## Your instructions
Working from the records below, repeat exactly the lines starting at the line that contains "Formula & Space" and ending at the line that contains "Zr$_4$CN$_3$ & R-3m", inclusive.

## Data excerpts
+--

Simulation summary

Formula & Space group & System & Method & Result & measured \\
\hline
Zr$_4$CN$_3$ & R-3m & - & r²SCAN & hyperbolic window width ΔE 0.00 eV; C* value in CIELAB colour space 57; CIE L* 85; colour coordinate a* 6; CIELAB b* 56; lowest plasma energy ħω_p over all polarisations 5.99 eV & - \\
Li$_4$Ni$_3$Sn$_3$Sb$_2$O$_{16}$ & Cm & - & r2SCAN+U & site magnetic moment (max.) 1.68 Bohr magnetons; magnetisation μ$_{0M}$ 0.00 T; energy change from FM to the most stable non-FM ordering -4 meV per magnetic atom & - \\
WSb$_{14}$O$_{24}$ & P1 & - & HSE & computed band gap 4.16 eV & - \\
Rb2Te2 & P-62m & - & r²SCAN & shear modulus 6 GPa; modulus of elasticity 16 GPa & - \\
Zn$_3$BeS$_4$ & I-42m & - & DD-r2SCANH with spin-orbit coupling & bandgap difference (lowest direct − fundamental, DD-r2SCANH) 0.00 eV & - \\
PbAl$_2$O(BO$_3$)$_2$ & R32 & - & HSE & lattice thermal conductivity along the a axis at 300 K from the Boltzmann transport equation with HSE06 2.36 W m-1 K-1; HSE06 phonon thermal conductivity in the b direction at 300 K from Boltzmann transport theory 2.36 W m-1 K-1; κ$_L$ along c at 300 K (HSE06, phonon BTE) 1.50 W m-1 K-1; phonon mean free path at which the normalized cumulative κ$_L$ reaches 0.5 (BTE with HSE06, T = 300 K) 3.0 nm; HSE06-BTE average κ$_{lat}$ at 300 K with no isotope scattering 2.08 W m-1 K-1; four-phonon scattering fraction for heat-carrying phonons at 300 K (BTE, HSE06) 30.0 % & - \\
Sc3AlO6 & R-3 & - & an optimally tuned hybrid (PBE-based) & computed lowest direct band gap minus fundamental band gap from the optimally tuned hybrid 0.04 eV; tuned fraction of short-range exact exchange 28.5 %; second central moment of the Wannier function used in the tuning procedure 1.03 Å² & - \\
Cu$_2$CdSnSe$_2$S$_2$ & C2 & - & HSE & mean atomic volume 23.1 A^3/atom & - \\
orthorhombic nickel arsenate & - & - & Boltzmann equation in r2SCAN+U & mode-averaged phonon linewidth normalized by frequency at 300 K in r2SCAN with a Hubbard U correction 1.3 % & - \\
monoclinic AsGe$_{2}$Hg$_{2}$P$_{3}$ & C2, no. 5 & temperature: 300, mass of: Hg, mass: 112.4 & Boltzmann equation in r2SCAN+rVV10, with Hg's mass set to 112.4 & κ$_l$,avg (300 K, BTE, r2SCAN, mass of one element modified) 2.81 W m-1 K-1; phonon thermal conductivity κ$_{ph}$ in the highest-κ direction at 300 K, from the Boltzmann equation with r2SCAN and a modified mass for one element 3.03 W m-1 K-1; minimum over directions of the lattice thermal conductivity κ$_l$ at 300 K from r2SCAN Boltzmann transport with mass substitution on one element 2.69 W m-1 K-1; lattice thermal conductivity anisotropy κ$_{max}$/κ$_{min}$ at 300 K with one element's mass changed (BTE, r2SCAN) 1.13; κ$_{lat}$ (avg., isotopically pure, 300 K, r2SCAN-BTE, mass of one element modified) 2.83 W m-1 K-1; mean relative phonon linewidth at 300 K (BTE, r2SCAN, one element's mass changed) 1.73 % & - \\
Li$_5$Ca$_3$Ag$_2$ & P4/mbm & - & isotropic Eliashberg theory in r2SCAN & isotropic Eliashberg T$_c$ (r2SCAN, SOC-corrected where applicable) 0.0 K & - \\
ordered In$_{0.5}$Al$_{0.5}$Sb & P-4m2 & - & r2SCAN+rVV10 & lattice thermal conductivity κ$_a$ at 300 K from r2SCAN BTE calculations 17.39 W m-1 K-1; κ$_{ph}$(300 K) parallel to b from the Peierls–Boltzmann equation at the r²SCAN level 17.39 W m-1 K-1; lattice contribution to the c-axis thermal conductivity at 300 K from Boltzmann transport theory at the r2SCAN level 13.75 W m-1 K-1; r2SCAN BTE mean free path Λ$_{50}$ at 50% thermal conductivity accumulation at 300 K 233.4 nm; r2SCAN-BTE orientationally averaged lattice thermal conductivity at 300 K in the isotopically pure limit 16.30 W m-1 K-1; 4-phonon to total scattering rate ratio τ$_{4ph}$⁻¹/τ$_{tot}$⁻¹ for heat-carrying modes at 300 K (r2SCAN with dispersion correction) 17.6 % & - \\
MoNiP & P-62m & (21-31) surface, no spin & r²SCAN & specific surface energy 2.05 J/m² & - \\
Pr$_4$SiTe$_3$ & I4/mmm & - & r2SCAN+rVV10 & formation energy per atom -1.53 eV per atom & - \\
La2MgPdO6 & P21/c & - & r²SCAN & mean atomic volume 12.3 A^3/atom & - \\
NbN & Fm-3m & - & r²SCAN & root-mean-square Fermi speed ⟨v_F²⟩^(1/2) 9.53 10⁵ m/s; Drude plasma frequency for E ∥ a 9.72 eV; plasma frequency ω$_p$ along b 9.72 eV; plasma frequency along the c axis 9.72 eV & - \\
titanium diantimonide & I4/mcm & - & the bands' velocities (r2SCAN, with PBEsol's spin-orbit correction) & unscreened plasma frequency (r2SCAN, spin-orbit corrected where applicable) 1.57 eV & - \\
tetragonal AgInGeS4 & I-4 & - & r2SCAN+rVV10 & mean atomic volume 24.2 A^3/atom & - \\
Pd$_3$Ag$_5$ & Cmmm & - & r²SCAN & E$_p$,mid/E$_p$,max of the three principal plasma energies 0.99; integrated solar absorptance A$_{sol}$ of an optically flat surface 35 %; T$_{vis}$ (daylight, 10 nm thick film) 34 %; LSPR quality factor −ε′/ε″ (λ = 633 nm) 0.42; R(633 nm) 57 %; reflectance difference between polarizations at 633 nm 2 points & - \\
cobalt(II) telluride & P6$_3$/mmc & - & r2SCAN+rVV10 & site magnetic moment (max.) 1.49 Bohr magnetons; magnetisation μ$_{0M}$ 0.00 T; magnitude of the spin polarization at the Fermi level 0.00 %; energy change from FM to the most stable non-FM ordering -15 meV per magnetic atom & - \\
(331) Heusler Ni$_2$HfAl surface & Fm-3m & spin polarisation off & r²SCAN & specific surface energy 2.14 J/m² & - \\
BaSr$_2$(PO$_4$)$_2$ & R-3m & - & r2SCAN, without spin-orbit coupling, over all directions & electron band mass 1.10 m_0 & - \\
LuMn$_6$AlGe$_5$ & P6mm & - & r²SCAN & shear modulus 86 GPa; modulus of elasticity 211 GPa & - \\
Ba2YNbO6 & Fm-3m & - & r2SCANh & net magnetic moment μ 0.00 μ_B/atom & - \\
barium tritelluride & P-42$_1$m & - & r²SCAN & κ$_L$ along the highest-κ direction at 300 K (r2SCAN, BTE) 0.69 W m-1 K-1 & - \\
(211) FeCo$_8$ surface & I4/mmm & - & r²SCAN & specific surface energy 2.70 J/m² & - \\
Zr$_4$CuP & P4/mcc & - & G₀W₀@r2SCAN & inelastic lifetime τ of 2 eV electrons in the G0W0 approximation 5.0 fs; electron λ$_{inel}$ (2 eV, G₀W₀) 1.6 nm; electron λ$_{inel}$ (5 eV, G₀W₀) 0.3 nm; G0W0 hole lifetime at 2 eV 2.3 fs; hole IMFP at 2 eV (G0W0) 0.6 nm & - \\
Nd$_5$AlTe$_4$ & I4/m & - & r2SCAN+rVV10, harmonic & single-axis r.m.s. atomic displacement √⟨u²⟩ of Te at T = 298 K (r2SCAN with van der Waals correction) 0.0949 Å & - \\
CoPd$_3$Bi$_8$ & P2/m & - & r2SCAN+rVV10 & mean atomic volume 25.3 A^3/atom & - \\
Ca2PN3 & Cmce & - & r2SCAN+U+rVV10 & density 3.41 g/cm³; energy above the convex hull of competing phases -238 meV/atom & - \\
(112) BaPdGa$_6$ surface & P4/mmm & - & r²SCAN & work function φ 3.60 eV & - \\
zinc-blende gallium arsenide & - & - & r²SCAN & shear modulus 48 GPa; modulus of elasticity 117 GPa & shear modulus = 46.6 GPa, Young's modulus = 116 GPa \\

+--

## Expected output
Formula & Space group & System & Method & Result & measured \\
\hline
Zr$_4$CN$_3$ & R-3m & - & r²SCAN & hyperbolic window width ΔE 0.00 eV; C* value in CIELAB colour space 57; CIE L* 85; colour coordinate a* 6; CIELAB b* 56; lowest plasma energy ħω_p over all polarisations 5.99 eV & - \\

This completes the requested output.